Look below for the line containing "CBM effective mass: 1.86 mₑ"; from there through the line containing "Formula; Case; Functional;", both lines included, please set down each line exactly and nothing else.
── Information supplied ──
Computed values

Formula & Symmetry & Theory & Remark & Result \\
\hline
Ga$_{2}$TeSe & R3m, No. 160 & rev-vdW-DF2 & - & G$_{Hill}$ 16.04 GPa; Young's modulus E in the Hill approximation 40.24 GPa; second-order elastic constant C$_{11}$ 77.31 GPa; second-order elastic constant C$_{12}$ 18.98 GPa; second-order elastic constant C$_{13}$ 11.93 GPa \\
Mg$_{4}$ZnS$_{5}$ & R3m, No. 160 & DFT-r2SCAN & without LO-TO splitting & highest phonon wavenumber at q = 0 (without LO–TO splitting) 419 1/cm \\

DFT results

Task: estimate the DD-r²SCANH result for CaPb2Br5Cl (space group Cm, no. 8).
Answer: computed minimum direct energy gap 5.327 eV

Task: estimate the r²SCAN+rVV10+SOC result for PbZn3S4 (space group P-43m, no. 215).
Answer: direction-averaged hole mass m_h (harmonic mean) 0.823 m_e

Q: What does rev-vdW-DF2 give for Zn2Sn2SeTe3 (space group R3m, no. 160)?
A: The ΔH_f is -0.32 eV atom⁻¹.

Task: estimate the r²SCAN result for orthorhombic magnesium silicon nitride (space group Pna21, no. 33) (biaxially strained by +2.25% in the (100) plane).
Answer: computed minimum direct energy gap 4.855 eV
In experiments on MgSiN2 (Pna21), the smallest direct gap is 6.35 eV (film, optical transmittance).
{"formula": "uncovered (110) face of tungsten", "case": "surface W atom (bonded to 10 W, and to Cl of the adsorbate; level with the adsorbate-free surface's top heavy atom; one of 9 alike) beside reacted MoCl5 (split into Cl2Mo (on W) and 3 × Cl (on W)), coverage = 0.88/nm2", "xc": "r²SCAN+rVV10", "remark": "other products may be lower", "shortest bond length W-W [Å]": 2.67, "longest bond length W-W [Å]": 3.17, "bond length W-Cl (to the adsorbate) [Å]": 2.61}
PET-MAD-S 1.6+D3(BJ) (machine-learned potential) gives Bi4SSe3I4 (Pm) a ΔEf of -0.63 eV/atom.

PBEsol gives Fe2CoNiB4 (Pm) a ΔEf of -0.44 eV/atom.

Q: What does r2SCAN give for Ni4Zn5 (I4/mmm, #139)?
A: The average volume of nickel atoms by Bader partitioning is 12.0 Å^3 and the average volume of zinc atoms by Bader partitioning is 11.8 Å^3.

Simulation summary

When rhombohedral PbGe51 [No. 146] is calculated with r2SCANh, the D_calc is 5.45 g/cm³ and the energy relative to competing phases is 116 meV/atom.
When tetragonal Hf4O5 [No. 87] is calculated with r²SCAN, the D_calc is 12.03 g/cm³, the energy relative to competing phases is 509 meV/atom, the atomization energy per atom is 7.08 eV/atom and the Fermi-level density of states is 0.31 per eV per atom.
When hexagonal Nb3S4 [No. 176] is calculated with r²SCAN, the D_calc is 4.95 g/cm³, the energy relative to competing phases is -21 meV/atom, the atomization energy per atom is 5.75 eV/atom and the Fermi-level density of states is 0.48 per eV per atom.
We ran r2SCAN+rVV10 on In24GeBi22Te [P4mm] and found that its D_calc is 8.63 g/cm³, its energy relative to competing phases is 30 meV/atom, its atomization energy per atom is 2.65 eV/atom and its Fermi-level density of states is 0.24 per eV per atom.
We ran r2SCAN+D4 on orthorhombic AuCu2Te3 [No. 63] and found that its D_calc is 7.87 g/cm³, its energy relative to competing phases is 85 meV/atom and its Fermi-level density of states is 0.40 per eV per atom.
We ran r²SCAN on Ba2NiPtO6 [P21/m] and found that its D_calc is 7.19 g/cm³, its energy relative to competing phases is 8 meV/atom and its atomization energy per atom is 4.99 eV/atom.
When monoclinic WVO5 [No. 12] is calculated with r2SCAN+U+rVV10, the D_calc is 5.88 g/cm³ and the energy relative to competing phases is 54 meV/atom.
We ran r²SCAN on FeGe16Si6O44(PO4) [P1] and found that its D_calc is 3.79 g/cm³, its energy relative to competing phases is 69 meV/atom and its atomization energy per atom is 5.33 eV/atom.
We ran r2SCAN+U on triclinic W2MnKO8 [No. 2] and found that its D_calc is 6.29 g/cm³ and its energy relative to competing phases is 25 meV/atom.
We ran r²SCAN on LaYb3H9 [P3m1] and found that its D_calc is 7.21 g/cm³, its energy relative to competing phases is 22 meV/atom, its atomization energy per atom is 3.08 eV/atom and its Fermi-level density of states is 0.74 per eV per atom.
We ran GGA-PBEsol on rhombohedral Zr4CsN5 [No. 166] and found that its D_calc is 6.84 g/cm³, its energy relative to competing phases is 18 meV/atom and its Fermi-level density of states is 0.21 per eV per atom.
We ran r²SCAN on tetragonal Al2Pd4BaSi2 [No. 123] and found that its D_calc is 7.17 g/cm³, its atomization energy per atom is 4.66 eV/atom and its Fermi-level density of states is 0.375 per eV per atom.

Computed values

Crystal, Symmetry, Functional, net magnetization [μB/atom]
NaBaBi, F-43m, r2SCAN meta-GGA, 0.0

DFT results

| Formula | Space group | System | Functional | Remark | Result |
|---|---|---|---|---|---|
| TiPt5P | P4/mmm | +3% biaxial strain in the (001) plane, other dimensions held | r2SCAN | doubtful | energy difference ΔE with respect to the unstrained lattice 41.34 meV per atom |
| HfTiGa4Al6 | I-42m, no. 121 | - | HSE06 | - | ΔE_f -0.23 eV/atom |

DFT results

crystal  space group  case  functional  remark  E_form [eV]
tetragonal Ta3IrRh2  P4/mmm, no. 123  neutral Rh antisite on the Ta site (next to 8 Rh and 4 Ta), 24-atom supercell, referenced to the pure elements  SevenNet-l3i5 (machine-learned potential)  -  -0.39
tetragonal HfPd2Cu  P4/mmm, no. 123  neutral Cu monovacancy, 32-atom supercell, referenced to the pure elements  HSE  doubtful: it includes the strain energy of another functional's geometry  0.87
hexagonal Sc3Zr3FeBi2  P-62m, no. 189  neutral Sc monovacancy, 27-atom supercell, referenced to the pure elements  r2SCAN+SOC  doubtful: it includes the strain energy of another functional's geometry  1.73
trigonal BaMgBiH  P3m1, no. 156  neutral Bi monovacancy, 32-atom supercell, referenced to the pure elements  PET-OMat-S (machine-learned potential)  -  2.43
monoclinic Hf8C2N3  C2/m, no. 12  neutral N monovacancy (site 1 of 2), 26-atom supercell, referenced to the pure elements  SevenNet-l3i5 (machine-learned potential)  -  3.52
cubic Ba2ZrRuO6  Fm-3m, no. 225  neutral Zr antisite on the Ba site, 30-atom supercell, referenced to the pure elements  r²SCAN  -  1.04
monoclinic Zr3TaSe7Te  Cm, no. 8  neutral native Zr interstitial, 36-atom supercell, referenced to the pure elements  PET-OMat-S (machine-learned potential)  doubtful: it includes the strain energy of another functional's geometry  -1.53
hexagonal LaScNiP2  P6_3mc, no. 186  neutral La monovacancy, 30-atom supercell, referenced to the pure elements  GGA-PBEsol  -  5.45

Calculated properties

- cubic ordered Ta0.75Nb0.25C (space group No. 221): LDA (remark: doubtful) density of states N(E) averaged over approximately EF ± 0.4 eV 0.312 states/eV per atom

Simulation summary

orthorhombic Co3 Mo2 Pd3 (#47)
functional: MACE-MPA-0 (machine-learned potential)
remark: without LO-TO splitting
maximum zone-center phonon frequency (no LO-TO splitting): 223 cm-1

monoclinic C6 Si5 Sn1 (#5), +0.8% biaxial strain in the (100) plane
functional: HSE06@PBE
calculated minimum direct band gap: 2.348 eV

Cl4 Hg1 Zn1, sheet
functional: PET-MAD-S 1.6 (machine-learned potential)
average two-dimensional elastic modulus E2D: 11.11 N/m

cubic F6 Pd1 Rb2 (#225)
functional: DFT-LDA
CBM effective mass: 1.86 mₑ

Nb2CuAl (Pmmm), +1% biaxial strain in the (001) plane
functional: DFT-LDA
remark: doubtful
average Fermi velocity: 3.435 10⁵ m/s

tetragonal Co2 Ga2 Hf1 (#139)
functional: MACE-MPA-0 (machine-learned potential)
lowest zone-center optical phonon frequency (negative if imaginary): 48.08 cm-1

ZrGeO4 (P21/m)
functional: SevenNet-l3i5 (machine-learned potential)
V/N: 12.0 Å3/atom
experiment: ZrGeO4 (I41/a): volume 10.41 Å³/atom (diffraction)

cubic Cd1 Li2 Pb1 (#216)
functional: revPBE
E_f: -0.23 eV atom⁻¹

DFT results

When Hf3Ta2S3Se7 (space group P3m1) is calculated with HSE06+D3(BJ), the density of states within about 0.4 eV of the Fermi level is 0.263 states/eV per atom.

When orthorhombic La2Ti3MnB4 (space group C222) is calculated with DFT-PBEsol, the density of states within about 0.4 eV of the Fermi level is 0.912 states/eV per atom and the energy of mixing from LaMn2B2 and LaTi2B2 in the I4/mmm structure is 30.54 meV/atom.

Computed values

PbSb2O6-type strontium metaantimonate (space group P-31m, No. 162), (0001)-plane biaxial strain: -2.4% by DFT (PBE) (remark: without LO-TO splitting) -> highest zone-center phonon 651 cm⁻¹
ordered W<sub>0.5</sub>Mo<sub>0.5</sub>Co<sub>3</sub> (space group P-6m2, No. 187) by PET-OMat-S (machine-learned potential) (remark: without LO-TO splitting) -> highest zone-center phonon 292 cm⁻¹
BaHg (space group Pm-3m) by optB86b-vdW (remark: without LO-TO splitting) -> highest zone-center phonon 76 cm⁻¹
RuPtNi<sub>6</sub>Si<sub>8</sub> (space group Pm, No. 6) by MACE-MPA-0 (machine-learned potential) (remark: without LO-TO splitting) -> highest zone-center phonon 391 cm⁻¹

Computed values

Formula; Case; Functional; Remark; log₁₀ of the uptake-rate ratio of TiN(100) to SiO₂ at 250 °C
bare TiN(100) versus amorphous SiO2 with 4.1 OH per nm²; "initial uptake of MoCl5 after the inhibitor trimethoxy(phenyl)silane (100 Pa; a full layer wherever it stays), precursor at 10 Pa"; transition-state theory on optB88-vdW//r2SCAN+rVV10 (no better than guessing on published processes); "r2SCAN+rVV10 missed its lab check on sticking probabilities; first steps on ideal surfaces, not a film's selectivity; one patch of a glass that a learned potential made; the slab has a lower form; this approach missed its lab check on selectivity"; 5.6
───
── Information supplied ──
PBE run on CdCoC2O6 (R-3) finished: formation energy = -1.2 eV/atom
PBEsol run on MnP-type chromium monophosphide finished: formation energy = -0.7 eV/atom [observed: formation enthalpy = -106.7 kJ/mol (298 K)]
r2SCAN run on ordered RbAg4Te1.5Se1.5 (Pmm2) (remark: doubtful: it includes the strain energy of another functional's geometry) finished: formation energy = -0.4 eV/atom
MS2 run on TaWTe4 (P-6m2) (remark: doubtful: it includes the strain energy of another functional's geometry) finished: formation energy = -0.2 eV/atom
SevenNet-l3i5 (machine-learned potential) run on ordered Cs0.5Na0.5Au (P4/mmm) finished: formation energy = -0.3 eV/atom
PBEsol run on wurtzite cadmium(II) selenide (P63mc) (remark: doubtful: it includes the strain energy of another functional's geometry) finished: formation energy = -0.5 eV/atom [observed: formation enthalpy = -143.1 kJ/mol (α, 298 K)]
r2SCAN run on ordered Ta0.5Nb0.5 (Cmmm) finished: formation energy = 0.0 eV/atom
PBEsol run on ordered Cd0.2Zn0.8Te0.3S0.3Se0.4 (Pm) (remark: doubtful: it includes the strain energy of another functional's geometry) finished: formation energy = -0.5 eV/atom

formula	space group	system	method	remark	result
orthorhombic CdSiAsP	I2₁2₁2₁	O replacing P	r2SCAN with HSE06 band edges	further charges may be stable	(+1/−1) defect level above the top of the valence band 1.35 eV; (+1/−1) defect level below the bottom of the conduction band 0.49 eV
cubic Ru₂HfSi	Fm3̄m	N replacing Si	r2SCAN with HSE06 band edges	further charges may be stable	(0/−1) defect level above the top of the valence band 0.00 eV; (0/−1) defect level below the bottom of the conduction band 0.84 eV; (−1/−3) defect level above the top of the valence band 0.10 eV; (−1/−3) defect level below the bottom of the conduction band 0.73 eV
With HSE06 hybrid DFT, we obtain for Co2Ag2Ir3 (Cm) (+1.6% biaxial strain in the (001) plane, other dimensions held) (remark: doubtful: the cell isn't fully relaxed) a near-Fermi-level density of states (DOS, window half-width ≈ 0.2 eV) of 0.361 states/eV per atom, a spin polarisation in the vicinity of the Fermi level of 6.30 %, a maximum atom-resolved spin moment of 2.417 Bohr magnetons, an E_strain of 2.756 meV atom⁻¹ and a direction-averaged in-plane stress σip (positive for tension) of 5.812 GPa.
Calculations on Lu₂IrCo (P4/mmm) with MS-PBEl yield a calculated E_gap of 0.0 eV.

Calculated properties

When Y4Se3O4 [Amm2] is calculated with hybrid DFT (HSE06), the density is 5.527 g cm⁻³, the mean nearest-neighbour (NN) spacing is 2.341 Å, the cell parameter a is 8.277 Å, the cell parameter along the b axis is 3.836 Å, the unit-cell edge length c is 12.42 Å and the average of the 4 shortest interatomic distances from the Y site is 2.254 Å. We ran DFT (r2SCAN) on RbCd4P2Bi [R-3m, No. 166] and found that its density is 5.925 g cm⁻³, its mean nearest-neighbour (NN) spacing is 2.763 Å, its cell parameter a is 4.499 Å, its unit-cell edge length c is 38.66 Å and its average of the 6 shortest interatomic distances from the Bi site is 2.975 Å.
───
Problem solution =
CBM effective mass: 1.86 mₑ

Nb2CuAl (Pmmm), +1% biaxial strain in the (001) plane
functional: DFT-LDA
remark: doubtful
average Fermi velocity: 3.435 10⁵ m/s

tetragonal Co2 Ga2 Hf1 (#139)
functional: MACE-MPA-0 (machine-learned potential)
lowest zone-center optical phonon frequency (negative if imaginary): 48.08 cm-1

ZrGeO4 (P21/m)
functional: SevenNet-l3i5 (machine-learned potential)
V/N: 12.0 Å3/atom
experiment: ZrGeO4 (I41/a): volume 10.41 Å³/atom (diffraction)

cubic Cd1 Li2 Pb1 (#216)
functional: revPBE
E_f: -0.23 eV atom⁻¹

DFT results

When Hf3Ta2S3Se7 (space group P3m1) is calculated with HSE06+D3(BJ), the density of states within about 0.4 eV of the Fermi level is 0.263 states/eV per atom.

When orthorhombic La2Ti3MnB4 (space group C222) is calculated with DFT-PBEsol, the density of states within about 0.4 eV of the Fermi level is 0.912 states/eV per atom and the energy of mixing from LaMn2B2 and LaTi2B2 in the I4/mmm structure is 30.54 meV/atom.

Computed values

PbSb2O6-type strontium metaantimonate (space group P-31m, No. 162), (0001)-plane biaxial strain: -2.4% by DFT (PBE) (remark: without LO-TO splitting) -> highest zone-center phonon 651 cm⁻¹
ordered W<sub>0.5</sub>Mo<sub>0.5</sub>Co<sub>3</sub> (space group P-6m2, No. 187) by PET-OMat-S (machine-learned potential) (remark: without LO-TO splitting) -> highest zone-center phonon 292 cm⁻¹
BaHg (space group Pm-3m) by optB86b-vdW (remark: without LO-TO splitting) -> highest zone-center phonon 76 cm⁻¹
RuPtNi<sub>6</sub>Si<sub>8</sub> (space group Pm, No. 6) by MACE-MPA-0 (machine-learned potential) (remark: without LO-TO splitting) -> highest zone-center phonon 391 cm⁻¹

Computed values

Formula; Case; Functional; Remark; log₁₀ of the uptake-rate ratio of TiN(100) to SiO₂ at 250 °C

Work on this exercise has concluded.